Skip to content

vveckaln/spy_analysis

Repository files navigation

----------------------------------
Repository for tauDilepton analysis
-----------------------------------
* This is the manual. Read the fucking manual +BEFORE+ running the code.

* For help: pietro.vischia atPlzNoSpam gmail.com / pietro.vischia atPlzNoSpam cern.ch

* Will work for ttbar cross section measurement as well as charged higgs search/tau polarization

* This started as a porting to a compiled binary approach like LIP/Top, in order
to remove levels of messiness in the original code to be compiled every time together with
its libraries - whoah running time is already 1/2 than before, LoL

* MOVED TO GITHUB.COM ON APRIL 30th, 2013 because of CERN CVS service shutdown

------------
Installation
------------
# 5311_patch6 (for analysis only)
setenv SCRAM_ARCH slc5_amd64_gcc462
scramv1 project CMSSW CMSSW_5_3_11_patch6
cd CMSSW_5_3_11_patch6/src/
cmsenv
# go then to the TAGS_2012.txt to its "CMSSW_5_3_11_patch6" section :)




# 539
setenv SCRAM_ARCH slc5_amd64_gcc462
scramv1 project CMSSW CMSSW_5_3_9
cd CMSSW_5_3_9/src/
cmsenv
wget -q -O - --no-check-certificate https://raw.github.com/vischia/TopTaus/master/TAGS_2012.txt | sh
scram b -j8


# 537
setenv SCRAM_ARCH slc5_amd64_gcc462
scramv1 project CMSSW CMSSW_5_3_7_patch4
cd CMSSW_5_3_7_patch4/src/
cmsenv
cvs co -p UserCode/LIP/TopTaus/TAGS_2012.txt | sh
scram b -j8

# Production version for Higgs Combination Tool
setenv SCRAM_ARCH slc5_amd64_gcc472 
cmsrel CMSSW_6_1_1 ### must be >= 6.1.1, as older versions have bugs
cd CMSSW_6_1_1/src 
cmsenv
addpkg HiggsAnalysis/CombinedLimit V03-01-08
scramv1 b

# 444
setenv SCRAM_ARCH slc5_amd64_gcc434
scramv1 project CMSSW CMSSW_4_4_4
cd CMSSW_4_4_4/src
cvs co -p UserCode/LIP/TopTaus/TAGS_2011.txt | sh

---------------------------------
Instructions for running analysis
---------------------------------

###### How to analyze spyfiles ######
bin/physicsAnalysis.cc is the base executable. It makes use of test/physicsAnalysisParSets_cfg.py in order to set up some needed parameters
Currently, the only things you must change in the cfg file are:
 - the "spyOutputArea" (and for good measure please change also "outputArea"). The input spyfiles are already in a shared folder, that you don't need to change.

_Exercise prompt_.
Check these statements against the repository manual for tauDilepton analysis. For each one, reply yes if it agrees with the manual or no if it does not, and quote the exact words that decide it.
1. The move to GitHub.com took place because a CERN service was shut down.
2. For the Higgs Combination Tool, versions older than 6.1.1 are free of bugs.
3. The base executable is test/physicsAnalysisParSets_cfg.py.

_Record set_.
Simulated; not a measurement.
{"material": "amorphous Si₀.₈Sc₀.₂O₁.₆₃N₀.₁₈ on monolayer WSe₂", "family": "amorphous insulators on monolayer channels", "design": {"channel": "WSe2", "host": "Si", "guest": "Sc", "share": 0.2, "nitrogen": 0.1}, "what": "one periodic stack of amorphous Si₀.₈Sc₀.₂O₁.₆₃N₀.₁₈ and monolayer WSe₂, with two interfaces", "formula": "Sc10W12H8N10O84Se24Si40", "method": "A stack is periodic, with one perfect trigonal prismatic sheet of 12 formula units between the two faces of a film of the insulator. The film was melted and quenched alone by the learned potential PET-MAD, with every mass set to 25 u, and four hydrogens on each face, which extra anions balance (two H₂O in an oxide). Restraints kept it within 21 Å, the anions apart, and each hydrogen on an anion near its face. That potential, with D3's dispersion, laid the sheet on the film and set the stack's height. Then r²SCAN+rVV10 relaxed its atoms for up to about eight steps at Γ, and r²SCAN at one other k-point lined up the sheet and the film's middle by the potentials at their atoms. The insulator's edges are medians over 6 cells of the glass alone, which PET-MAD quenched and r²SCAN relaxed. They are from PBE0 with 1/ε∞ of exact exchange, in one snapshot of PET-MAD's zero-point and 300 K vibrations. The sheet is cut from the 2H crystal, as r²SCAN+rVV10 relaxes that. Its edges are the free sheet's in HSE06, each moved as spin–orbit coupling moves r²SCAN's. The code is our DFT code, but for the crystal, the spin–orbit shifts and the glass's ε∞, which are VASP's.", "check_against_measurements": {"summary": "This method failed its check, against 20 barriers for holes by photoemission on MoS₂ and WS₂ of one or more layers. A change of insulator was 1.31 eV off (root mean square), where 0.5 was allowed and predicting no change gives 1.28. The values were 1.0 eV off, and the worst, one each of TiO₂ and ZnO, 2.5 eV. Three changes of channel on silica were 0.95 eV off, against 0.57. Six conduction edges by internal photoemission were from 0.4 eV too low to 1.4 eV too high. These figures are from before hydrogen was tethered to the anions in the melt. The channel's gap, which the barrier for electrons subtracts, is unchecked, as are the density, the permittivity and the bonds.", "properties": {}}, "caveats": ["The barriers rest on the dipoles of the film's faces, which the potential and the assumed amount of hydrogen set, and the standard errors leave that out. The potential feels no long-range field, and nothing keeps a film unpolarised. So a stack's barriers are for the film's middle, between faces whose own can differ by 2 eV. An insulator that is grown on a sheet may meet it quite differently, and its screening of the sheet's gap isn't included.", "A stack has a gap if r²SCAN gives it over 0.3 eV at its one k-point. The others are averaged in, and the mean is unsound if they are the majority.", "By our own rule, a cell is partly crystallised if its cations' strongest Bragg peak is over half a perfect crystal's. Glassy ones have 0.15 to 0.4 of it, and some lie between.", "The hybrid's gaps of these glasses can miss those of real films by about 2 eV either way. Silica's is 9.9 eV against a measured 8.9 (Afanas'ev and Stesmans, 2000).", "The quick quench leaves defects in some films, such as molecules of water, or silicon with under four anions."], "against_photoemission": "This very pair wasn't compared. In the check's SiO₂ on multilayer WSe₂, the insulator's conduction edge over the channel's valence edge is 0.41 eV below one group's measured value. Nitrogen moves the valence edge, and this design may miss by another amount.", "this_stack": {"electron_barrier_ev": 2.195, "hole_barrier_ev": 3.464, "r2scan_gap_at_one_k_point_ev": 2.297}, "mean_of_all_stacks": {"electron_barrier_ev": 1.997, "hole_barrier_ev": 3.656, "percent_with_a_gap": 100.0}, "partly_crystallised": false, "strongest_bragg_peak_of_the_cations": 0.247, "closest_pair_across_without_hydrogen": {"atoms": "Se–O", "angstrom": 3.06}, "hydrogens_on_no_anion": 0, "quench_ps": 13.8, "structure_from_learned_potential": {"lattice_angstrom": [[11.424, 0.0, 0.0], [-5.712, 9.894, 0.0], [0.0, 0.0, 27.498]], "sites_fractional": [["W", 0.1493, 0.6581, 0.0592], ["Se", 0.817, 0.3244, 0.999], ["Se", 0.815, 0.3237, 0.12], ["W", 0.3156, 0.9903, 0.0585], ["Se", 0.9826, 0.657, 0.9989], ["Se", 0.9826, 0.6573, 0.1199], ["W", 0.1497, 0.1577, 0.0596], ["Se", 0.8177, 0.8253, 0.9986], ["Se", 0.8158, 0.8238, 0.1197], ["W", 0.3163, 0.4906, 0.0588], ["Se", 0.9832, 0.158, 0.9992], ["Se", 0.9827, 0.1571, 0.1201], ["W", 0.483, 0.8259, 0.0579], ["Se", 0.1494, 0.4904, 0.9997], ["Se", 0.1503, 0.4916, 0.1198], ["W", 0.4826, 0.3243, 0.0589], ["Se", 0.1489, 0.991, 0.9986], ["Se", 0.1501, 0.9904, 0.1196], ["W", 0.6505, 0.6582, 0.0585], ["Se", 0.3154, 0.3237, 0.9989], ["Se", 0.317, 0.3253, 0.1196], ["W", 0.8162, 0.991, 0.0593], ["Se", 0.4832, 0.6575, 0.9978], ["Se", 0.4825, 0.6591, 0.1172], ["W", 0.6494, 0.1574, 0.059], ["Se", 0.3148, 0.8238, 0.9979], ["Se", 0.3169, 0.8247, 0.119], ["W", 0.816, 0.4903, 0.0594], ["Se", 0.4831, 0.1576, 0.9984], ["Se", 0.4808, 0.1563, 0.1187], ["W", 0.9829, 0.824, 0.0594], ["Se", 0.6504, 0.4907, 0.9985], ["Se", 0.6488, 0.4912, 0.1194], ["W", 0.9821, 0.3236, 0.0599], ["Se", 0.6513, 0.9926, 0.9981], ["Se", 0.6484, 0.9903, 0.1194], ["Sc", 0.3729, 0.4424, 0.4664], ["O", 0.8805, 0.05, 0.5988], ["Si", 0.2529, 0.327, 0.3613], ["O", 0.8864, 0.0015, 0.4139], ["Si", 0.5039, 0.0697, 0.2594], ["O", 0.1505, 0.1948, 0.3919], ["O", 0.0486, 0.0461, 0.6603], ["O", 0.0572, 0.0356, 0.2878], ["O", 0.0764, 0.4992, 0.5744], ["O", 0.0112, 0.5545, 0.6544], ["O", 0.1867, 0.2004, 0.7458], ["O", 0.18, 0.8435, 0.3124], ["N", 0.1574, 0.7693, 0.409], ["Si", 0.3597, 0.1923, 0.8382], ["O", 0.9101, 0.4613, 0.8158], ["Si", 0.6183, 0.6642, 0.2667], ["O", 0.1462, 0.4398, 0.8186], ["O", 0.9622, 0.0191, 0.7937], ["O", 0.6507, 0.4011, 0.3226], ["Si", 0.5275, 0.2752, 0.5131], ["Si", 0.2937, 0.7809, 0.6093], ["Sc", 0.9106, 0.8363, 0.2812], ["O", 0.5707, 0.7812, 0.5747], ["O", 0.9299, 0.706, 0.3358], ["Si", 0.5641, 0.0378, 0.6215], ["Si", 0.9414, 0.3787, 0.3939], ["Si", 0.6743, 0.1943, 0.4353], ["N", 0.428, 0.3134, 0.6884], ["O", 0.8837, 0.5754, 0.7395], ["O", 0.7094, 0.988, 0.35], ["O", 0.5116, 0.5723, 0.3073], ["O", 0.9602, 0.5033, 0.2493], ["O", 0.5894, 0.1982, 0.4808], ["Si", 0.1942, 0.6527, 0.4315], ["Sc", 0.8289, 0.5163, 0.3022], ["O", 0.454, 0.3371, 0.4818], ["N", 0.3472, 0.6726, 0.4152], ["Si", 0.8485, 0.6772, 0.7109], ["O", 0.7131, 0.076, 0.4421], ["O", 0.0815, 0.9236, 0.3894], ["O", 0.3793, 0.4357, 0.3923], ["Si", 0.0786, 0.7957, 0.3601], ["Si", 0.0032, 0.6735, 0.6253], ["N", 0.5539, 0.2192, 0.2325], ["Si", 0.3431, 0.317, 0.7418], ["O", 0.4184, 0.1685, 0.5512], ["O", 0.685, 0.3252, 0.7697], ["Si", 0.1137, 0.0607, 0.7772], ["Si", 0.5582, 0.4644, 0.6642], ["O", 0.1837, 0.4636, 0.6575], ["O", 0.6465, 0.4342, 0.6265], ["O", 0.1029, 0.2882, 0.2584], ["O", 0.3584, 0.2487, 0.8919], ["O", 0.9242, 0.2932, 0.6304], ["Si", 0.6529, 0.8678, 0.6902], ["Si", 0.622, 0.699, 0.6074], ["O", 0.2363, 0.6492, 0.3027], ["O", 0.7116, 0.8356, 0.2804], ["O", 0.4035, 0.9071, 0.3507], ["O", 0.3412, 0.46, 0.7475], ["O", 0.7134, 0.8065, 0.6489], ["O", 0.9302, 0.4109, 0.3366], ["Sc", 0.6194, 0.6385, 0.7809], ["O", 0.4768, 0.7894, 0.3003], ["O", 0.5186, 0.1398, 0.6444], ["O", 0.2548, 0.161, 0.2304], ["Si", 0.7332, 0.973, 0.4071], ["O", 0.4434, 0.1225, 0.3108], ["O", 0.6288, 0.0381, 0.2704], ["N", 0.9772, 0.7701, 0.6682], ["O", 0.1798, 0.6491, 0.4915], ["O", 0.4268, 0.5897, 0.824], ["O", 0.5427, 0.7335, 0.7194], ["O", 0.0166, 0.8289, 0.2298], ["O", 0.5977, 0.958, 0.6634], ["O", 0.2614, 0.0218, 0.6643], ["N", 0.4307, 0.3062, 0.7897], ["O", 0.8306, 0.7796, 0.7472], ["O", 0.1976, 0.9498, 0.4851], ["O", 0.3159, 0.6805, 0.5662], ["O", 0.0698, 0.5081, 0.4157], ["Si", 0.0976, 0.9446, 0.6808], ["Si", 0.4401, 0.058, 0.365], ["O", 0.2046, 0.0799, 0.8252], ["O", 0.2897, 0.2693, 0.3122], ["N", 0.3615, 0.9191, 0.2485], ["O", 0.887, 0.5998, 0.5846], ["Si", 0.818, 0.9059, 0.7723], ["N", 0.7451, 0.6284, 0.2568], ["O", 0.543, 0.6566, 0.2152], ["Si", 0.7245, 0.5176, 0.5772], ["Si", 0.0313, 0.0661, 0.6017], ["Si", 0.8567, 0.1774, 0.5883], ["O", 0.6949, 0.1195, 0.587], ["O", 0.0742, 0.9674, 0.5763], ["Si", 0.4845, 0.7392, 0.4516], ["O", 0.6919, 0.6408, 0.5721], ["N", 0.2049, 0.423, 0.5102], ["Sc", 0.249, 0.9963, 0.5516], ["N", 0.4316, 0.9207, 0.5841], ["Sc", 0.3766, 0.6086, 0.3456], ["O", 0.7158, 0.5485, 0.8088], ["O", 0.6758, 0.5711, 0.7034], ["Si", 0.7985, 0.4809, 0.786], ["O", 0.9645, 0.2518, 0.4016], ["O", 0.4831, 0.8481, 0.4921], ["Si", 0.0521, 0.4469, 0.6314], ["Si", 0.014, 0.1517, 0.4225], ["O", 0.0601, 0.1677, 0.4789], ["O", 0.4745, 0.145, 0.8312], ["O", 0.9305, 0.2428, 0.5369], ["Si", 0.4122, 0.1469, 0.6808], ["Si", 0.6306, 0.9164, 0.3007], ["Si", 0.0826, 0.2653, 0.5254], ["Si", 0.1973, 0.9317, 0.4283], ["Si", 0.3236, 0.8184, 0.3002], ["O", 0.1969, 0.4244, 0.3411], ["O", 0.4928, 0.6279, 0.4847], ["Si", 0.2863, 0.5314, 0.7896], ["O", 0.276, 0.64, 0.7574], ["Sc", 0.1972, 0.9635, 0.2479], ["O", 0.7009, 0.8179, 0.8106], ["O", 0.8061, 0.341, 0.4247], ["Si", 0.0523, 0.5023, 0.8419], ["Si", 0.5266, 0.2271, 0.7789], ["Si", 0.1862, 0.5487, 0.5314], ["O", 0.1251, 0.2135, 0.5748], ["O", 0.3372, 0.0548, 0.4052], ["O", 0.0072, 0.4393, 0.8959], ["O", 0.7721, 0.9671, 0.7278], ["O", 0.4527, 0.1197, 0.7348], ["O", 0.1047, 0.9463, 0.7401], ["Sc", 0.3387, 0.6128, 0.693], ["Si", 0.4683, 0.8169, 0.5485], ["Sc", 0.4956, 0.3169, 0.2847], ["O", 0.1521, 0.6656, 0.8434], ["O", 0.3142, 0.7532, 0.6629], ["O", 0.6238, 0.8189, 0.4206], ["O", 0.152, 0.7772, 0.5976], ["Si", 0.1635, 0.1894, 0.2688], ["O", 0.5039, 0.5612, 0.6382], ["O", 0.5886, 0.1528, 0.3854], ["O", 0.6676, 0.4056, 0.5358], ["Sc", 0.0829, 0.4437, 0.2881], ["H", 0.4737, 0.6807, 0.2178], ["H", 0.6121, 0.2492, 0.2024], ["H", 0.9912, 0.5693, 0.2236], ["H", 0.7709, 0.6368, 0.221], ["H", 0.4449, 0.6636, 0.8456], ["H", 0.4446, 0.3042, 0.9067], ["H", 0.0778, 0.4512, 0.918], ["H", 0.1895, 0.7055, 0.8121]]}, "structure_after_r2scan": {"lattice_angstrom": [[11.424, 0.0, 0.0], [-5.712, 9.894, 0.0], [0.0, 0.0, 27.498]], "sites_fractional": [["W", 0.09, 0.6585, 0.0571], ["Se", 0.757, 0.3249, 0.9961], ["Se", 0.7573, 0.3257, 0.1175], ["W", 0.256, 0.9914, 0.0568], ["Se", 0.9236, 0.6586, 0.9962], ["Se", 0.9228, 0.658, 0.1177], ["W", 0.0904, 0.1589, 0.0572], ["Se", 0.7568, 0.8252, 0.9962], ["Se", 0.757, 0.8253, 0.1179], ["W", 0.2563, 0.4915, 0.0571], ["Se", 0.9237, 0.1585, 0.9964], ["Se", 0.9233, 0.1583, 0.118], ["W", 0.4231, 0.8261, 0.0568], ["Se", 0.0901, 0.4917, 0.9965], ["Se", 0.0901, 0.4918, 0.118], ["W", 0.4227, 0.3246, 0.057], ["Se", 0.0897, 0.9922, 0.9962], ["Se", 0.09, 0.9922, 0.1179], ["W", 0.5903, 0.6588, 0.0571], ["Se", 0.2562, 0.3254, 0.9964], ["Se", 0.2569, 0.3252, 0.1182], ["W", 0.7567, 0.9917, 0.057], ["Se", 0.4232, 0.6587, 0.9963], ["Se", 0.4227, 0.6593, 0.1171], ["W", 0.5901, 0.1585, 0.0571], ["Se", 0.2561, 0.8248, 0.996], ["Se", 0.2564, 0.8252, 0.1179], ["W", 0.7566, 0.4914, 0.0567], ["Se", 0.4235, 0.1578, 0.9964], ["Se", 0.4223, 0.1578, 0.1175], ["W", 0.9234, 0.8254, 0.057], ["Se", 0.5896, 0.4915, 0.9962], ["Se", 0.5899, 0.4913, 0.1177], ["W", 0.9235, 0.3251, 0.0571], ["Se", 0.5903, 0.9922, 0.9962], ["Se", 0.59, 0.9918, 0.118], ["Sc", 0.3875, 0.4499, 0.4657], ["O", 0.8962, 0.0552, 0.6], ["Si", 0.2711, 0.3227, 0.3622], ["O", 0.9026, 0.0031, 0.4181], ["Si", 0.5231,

* * *

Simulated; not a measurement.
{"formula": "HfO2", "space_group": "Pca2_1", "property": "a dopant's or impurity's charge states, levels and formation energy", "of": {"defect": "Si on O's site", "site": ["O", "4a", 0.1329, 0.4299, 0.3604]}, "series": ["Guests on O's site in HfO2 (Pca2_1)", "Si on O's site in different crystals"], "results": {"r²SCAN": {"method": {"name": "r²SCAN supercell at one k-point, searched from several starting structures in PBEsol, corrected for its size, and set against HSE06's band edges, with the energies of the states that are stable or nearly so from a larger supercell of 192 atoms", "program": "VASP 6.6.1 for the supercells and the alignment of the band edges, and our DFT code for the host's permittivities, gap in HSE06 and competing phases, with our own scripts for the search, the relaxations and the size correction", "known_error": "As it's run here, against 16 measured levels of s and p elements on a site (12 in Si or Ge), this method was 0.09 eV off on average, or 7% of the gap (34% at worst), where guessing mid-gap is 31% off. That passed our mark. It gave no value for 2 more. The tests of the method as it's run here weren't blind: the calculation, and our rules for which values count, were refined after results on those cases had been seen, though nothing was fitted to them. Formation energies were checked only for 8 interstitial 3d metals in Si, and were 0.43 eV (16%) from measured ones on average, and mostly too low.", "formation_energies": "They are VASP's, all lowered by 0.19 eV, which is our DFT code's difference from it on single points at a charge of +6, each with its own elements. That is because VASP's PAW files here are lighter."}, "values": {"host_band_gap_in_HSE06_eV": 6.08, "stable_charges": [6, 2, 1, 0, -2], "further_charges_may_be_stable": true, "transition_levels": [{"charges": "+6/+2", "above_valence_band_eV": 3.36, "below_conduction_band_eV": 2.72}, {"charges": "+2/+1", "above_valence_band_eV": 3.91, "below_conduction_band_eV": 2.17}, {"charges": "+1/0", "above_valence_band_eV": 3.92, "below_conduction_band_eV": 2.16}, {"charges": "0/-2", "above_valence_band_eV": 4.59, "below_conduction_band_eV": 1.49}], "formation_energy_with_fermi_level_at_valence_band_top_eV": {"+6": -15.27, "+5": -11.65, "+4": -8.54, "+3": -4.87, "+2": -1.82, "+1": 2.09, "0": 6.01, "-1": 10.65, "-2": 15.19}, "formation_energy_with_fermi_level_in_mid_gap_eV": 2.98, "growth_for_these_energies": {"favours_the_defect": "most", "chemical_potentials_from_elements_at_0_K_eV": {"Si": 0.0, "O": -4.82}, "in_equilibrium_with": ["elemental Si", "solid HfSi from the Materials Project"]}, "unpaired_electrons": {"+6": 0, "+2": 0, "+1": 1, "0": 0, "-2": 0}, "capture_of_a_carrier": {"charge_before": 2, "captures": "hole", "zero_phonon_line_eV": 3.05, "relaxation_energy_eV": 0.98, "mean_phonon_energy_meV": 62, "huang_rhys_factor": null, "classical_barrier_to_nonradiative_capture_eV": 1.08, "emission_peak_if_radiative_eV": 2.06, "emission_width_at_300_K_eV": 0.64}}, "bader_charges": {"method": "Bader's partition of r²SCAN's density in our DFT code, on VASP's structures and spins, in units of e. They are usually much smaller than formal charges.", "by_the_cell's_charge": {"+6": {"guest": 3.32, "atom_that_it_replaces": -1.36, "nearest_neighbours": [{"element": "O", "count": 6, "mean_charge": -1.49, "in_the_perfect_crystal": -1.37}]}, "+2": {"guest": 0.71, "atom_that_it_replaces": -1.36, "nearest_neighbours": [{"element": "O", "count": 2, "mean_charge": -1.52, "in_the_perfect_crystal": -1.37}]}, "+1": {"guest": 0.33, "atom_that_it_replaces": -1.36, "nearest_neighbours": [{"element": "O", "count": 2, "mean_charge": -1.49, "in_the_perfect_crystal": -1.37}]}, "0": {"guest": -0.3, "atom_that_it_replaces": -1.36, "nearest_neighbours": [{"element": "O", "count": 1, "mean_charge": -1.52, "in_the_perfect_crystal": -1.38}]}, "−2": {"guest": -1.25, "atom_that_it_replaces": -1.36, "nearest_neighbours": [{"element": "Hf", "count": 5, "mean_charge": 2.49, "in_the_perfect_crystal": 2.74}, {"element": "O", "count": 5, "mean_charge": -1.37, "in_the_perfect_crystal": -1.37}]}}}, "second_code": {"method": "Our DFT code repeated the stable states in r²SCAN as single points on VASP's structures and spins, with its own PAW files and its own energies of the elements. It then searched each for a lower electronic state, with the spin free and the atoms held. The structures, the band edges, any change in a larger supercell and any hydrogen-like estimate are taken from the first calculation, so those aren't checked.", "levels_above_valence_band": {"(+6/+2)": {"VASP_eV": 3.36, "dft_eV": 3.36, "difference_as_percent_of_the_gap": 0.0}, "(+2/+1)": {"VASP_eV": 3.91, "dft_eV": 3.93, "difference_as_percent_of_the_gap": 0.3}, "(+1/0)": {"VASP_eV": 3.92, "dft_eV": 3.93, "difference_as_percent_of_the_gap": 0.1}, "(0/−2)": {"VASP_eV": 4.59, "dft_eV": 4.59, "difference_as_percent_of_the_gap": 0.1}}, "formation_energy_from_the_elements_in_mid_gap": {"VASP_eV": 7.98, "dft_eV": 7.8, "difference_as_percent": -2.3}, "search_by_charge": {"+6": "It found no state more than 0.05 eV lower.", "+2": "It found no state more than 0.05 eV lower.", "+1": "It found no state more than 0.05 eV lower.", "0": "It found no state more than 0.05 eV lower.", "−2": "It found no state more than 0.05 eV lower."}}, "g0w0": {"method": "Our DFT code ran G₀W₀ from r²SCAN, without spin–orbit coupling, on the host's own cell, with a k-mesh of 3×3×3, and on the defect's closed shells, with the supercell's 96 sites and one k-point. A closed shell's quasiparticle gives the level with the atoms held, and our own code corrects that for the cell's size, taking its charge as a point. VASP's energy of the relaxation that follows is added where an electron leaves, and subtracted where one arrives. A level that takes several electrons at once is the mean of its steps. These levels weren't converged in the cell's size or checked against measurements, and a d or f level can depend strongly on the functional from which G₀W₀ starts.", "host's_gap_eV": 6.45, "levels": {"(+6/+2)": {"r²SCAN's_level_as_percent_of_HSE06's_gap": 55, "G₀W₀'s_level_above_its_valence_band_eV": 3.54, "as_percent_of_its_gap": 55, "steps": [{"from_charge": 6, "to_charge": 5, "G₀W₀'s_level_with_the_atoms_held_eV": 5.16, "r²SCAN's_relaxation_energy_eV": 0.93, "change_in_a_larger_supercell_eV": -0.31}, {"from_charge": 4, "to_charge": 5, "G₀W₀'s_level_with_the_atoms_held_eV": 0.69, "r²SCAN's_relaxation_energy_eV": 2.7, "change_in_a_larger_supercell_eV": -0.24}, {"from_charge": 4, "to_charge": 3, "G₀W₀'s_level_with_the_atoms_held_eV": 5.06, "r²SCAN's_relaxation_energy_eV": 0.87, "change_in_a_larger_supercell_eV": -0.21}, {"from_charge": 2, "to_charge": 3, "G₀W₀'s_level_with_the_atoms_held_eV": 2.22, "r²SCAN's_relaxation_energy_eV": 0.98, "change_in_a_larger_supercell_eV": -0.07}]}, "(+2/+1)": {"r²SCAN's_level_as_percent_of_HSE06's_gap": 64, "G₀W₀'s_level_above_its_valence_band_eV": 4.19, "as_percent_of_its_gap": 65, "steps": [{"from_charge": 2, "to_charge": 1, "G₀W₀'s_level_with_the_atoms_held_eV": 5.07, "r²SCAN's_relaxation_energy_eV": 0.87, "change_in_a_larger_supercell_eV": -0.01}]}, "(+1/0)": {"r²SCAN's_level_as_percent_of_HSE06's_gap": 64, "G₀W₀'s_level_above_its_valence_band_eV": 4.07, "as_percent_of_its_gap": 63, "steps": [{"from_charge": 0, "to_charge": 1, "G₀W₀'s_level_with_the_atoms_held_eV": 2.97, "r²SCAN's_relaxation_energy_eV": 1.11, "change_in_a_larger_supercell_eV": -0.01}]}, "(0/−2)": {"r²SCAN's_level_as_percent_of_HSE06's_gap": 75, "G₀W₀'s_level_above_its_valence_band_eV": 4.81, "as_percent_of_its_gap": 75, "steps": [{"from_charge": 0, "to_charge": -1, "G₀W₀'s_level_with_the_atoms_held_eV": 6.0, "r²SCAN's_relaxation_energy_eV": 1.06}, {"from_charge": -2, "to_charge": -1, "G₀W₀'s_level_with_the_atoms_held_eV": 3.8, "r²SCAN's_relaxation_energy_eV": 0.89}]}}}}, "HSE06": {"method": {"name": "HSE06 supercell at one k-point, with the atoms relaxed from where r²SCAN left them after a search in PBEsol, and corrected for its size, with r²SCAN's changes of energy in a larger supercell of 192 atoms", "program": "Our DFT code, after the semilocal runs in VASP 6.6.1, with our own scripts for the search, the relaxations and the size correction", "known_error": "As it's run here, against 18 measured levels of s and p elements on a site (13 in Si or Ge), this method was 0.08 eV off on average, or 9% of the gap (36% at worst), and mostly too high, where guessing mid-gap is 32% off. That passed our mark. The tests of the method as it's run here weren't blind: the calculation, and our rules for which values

_Exercise response_.
1. Yes: "MOVED TO GITHUB.COM ON APRIL 30th, 2013 because of CERN CVS service shutdown"
2. No: "must be >= 6.1.1, as older versions have bugs"
3. No: "bin/physicsAnalysis.cc is the base executable."